The amount of money you will make from a position is important for any job, which can make it difficult to answer the question: "What are your salary requirements"
This can be one of the trickiest questions to answer for an interview. The interviewer is trying to see if your expectations are within what the company is willing to spend. Giving a response that is too high could automatically disqualify you from getting the job. However, giving a response that is too low could mean you are losing out on a lot of dough. Tackle this question intelligently so that you and the employer will be happy.
Points to Emphasize
Ideally, a hiring manager will just tell you what the position pays and you can avoid answering this question altogether. If this question is asked, there are certain things to consider.
- Ask as many questions as you need to learn about the position so you know what a fair salary is
- Ask if they can provide you a salary range first
- Research beforehand to know what people in this position usually make
- Say you are open to negotiating
Hopefully, the job you are applying for is one you will enjoy, but you should still make a fair amount of money to live on.
Mistakes You Should Avoid
Answering this question incorrectly could mean you have already lost the job. Watch out for these easy mistakes to make.
- Don't lie about how much you are currently making
- Don't accept an offer that is far too low
- Don't be afraid of saying you need time to think about their offer
- Avoid giving just a single figure
Giving a range of what you would like to make can work to your advantage because the employer sees that you are open to discussing your salary further.

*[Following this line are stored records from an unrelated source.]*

Relaxed structures from a DFT study of a single Ir adatom on Ir(111) with Pd in a quarter of its top layer

They can include metastable forms and reference structures, such as a clean host or a free molecule. Learned potentials proposed many of the starting structures, and made any amorphous part.

A clean slab (Ir60Pd4), relaxed in r2SCAN+rVV10 with the first 32 atoms held:
64
Lattice="10.8442 0 0 5.4221 9.3913 0 0 0 22.1" pbc="T T F"
Ir 1.355 0.783 2
Ir 4.067 0.783 2
Ir 6.778 0.783 2
Ir 9.489 0.783 2
Ir 2.711 3.13 2
Ir 5.422 3.13 2
Ir 8.133 3.13 2
Ir 10.844 3.13 2
Ir 4.067 5.478 2
Ir 6.778 5.478 2
Ir 9.489 5.478 2
Ir 12.2 5.478 2
Ir 5.422 7.826 2
Ir 8.133 7.826 2
Ir 10.844 7.826 2
Ir 13.555 7.826 2
Ir 2.711 1.565 4.214
Ir 5.422 1.565 4.214
Ir 8.133 1.565 4.214
Ir 10.844 1.565 4.214
Ir 4.067 3.913 4.214
Ir 6.778 3.913 4.214
Ir 9.489 3.913 4.214
Ir 12.2 3.913 4.214
Ir 5.422 6.261 4.214
Ir 8.133 6.261 4.214
Ir 10.844 6.261 4.214
Ir 13.555 6.261 4.214
Ir 6.778 8.609 4.214
Ir 9.489 8.609 4.214
Ir 12.2 8.609 4.214
Ir 14.911 8.609 4.214
Ir 4.067 2.348 6.396
Ir 9.489 2.348 6.396
Ir 6.778 2.354 6.374
Ir 12.2 2.354 6.374
Ir 5.427 4.693 6.374
Ir 8.128 4.693 6.374
Ir 10.849 4.693 6.374
Ir 13.55 4.693 6.374
Ir 6.778 7.043 6.396
Ir 9.489 7.049 6.374
Ir 12.2 7.043 6.396
Ir 14.911 7.049 6.374
Ir 8.138 9.388 6.374
Ir 10.839 9.388 6.374
Ir 13.56 9.388 6.374
Ir 16.261 9.388 6.374
Ir 4.067 0.784 8.55
Ir 9.489 0.784 8.55
Ir 2.712 3.13 8.55
Ir 5.421 3.13 8.55
Ir 8.134 3.13 8.55
Ir 10.843 3.13 8.55
Ir 6.778 5.48 8.55
Ir 12.2 5.48 8.55
Ir 5.423 7.825 8.55
Ir 8.132 7.825 8.55
Ir 10.845 7.825 8.55
Ir 13.554 7.825 8.55
Pd 1.355 0.783 8.686
Pd 6.778 0.783 8.686
Pd 4.067 5.478 8.686
Pd 9.489 5.478 8.686

A clean slab (Ir60Pd4), relaxed in PBEsol with the first 32 atoms held:
64
Lattice="10.834 0 0 5.417 9.3825 0 0 0 22.0792" pbc="T T F"
Ir 1.354 0.782 1.998
Ir 4.063 0.782 1.998
Ir 6.771 0.782 1.998
Ir 9.48 0.782 1.998
Ir 2.708 3.127 1.998
Ir 5.417 3.127 1.998
Ir 8.126 3.127 1.998
Ir 10.834 3.127 1.998
Ir 4.063 5.473 1.998
Ir 6.771 5.473 1.998
Ir 9.48 5.473 1.998
Ir 12.188 5.473 1.998
Ir 5.417 7.819 1.998
Ir 8.126 7.819 1.998
Ir 10.834 7.819 1.998
Ir 13.543 7.819 1.998
Ir 2.708 1.564 4.21
Ir 5.417 1.564 4.21
Ir 8.126 1.564 4.21
Ir 10.834 1.564 4.21
Ir 4.063 3.909 4.21
Ir 6.771 3.909 4.21
Ir 9.48 3.909 4.21
Ir 12.188 3.909 4.21
Ir 5.417 6.255 4.21
Ir 8.126 6.255 4.21
Ir 10.834 6.255 4.21
Ir 13.543 6.255 4.21
Ir 6.771 8.601 4.21
Ir 9.48 8.601 4.21
Ir 12.188 8.601 4.21
Ir 14.897 8.601 4.21
Ir 4.063 2.346 6.391
Ir 9.48 2.346 6.391
Ir 6.771 2.351 6.37
Ir 12.188 2.351 6.37
Ir 5.422 4.689 6.37
Ir 8.121 4.689 6.37
Ir 10.839 4.689 6.37
Ir 13.538 4.689 6.37
Ir 6.771 7.037 6.391
Ir 9.48 7.043 6.37
Ir 12.188 7.037 6.391
Ir 14.897 7.043 6.37
Ir 8.13 9.38 6.37
Ir 10.829 9.38 6.37
Ir 13.547 9.38 6.37
Ir 16.246 9.38 6.37
Ir 4.063 0.783 8.541
Ir 9.48 0.783 8.541
Ir 2.709 3.127 8.541
Ir 5.416 3.127 8.541
Ir 8.126 3.127 8.541
Ir 10.833 3.127 8.541
Ir 6.771 5.474 8.541
Ir 12.188 5.474 8.541
Ir 5.418 7.818 8.541
Ir 8.125 7.818 8.541
Ir 10.835 7.818 8.541
Ir 13.542 7.818 8.541
Pd 1.354 0.782 8.665
Pd 6.771 0.782 8.665
Pd 4.063 5.473 8.665
Pd 9.48 5.473 8.665

A clean slab (Ir60Pd4), relaxed in RPBE with the first 32 atoms held:
64
Lattice="10.9924 0 0 5.4962 9.5197 0 0 0 22.4021" pbc="T T F"
Ir 1.374 0.793 2.027
Ir 4.122 0.793 2.027
Ir 6.87 0.793 2.027
Ir 9.618 0.793 2.027
Ir 2.748 3.173 2.027
Ir 5.496 3.173 2.027
Ir 8.244 3.173 2.027
Ir 10.992 3.173 2.027
Ir 4.122 5.553 2.027
Ir 6.87 5.553 2.027
Ir 9.618 5.553 2.027
Ir 12.366 5.553 2.027
Ir 5.496 7.933 2.027
Ir 8.244 7.933 2.027
Ir 10.992 7.933 2.027
Ir 13.741 7.933 2.027
Ir 2.748 1.587 4.271
Ir 5.496 1.587 4.271
Ir 8.244 1.587 4.271
Ir 10.992 1.587 4.271
Ir 4.122 3.967 4.271
Ir 6.87 3.967 4.271
Ir 9.618 3.967 4.271
Ir 12.367 3.967 4.271
Ir 5.496 6.346 4.271
Ir 8.244 6.346 4.271
Ir 10.992 6.346 4.271
Ir 13.741 6.346 4.271
Ir 6.87 8.726 4.271
Ir 9.618 8.726 4.271
Ir 12.366 8.726 4.271
Ir 15.115 8.726 4.271
Ir 4.122 2.38 6.481
Ir 6.87 2.386 6.459
Ir 9.618 2.38 6.481
Ir 12.366 2.386 6.459
Ir 5.502 4.757 6.459
Ir 8.239 4.757 6.459
Ir 10.998 4.757 6.459
Ir 13.735 4.757 6.459
Ir 6.87 7.14 6.481
Ir 9.618 7.146 6.459
Ir 12.367 7.14 6.481
Ir 15.115 7.146 6.459
Ir 8.25 9.517 6.459
Ir 10.987 9.517 6.459
Ir 13.746 9.517 6.459
Ir 16.483 9.517 6.459
Ir 4.122 0.794 8.663
Ir 9.618 0.794 8.663
Ir 2.749 3.173 8.663
Ir 5.496 3.173 8.663
Ir 8.245 3.173 8.663
Ir 10.992 3.173 8.663
Ir 6.87 5.554 8.663
Ir 12.367 5.554 8.663
Ir 5.497 7.933 8.663
Ir 8.244 7.933 8.663
Ir 10.993 7.933 8.663
Ir 13.74 7.933 8.663
Pd 1.374 0.793 8.82
Pd 6.87 0.793 8.82
Pd 4.122 5.553 8.82
Pd 9.618 5.553 8.82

Your answer will vary depending on the position you are applying for and how badly you need the job, but a solid response should look something like this:
Ultimately, I'm looking for a position with this company that allows for advancement and challenges me. I made $70,000 at my previous job, but I believe the additional skills and experiences I earned should warrant a salary between $75,000 and $80,000. However, I am open to negotiation.
It is important to be flexible with your salary requirement; however, it is also important to not settle for something that is clearly beneath you. If you are the perfect candidate for the job, a prospective employer should have no problem paying you what you are worth.